Shared Versus Local Storage

The SHARED keyword indicates that the location is shared by all nodes. Most remote file systems such as HDFS and S3 are shared. For these file systems, the path argument represents a single location in the remote file system where all nodes store data. Each node creates its own subdirectory in the shared storage location for its own files. Doing so prevents one node from overwriting files that belong to other nodes.

If using a remote file system, you must specify SHARED, even for one-node clusters. If the location is declared as USER, Vertica does not create subdirectories for each node. The setting of USER takes precedence over SHARED.

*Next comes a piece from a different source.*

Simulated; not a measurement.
{"material": "amorphous Ba₀.₆Hf₀.₄O₁.₄ on GaN", "family": "amorphous insulators on GaN and silicon carbide", "design": {"channel": "GaN", "host": "Ba", "guest": "Hf", "share": 0.4, "nitrogen": 0}, "what": "one periodic stack of amorphous Ba₀.₆Hf₀.₄O₁.₄ and GaN(0001), with two interfaces", "formula": "Ba24Ga120Hf16H18N120O65", "method": "Quenched from the melt with the learned potential PET-MAD, and partly relaxed in r²SCAN with the channel's inner planes held. The barriers use this stack's line-up, HSE06 edges for the channel, and dielectric-dependent PBE0 edges for the vibrating glass. The channel is two mirrored halves, whose backs are capped with hydrogen and face each other across a gap.", "check_against_measurements": {"summary": "Barriers for holes were compared with 18 photoemission values from three groups, mostly of simple oxides on GaN. A change of insulator within one group's values was 0.63 eV off, against 1.03 eV for predicting no change, but among the metal oxides alone it was hardly better than predicting no change. Barriers for electrons failed the same check (1.6 eV off, no better than no change), and oxynitrides, the interface's own dipole and the other properties are unchecked.", "properties": {"barrier for holes": {"bar": "missed, with an error in a change of 0.63 eV, where 0.5 was allowed and predicting no change gives 1.03", "least_change_taken_as_resolved": "0.65 eV"}}, "failed": {"barrier for electrons": "an error in a change of 1.63 eV, against a bar of 0.50 and 1.60 for predicting no change"}}, "known_limit": "Against 12 measured cases on GaN and SiC, ten of this method's conduction edges were within about 0.8 eV, as often high as low. MgO's was about 3 eV too low, and that of an oxide of Al and Ti 1.5 eV too high. So a change in the barrier for electrons between insulators was no better than predicting none.", "caveats": ["By our own rule, a cell is partly crystallised if its cations' strongest Bragg peak is over half a perfect crystal's. Glassy ones have 0.15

If you create a location and omit this keyword, the new storage location is treated as local. Each node must have unique access to the specified path. This location is usually a path in the node's own file system. Storage locations in file systems that are local to each node, such as Linux, are always local.

SHARED DATA storage locations are deprecated.

S3 Storage of Temporary Data in Eon Mode

If you are using Vertica in Eon Mode and have limited local disk space, that space might be insufficient to handle the large quantities of temporary data that some DML operations can generate. This is especially true for large load operations and refresh operations.

You can leverage S3 storage to handle temporary data, as follows:

  1. Create a remote storage location with CREATE LOCATION, where path is set to S3 as follows:
  2. Set the RemoteStorageForTemp session configuration parameter to 1:
    => ALTER SESSION SET RemoteStorageForTemp= 1;

    A temporary storage location must already exist on S3 before you set this parameter to 1; otherwise, Vertica throws an error and hint to create the storage location.

  3. Run the queries that require extra temporary storage.
  4. Reset RemoteStorageForTemp to its default value:
    => ALTER SESSION DEFAULT CLEAR RemoteStorageForTemp;

When you set RemoteStorageForTemp, Vertica redirects temporary data for all DML operations to the specified remote location. The parameter setting remains in effect until it is explicitly reset to its default value (0), or the current session ends.

Redirecting temporary data to S3 is liable to affect performance and require extra S3 API calls. Use it only for DML operations that involve large quantities of data.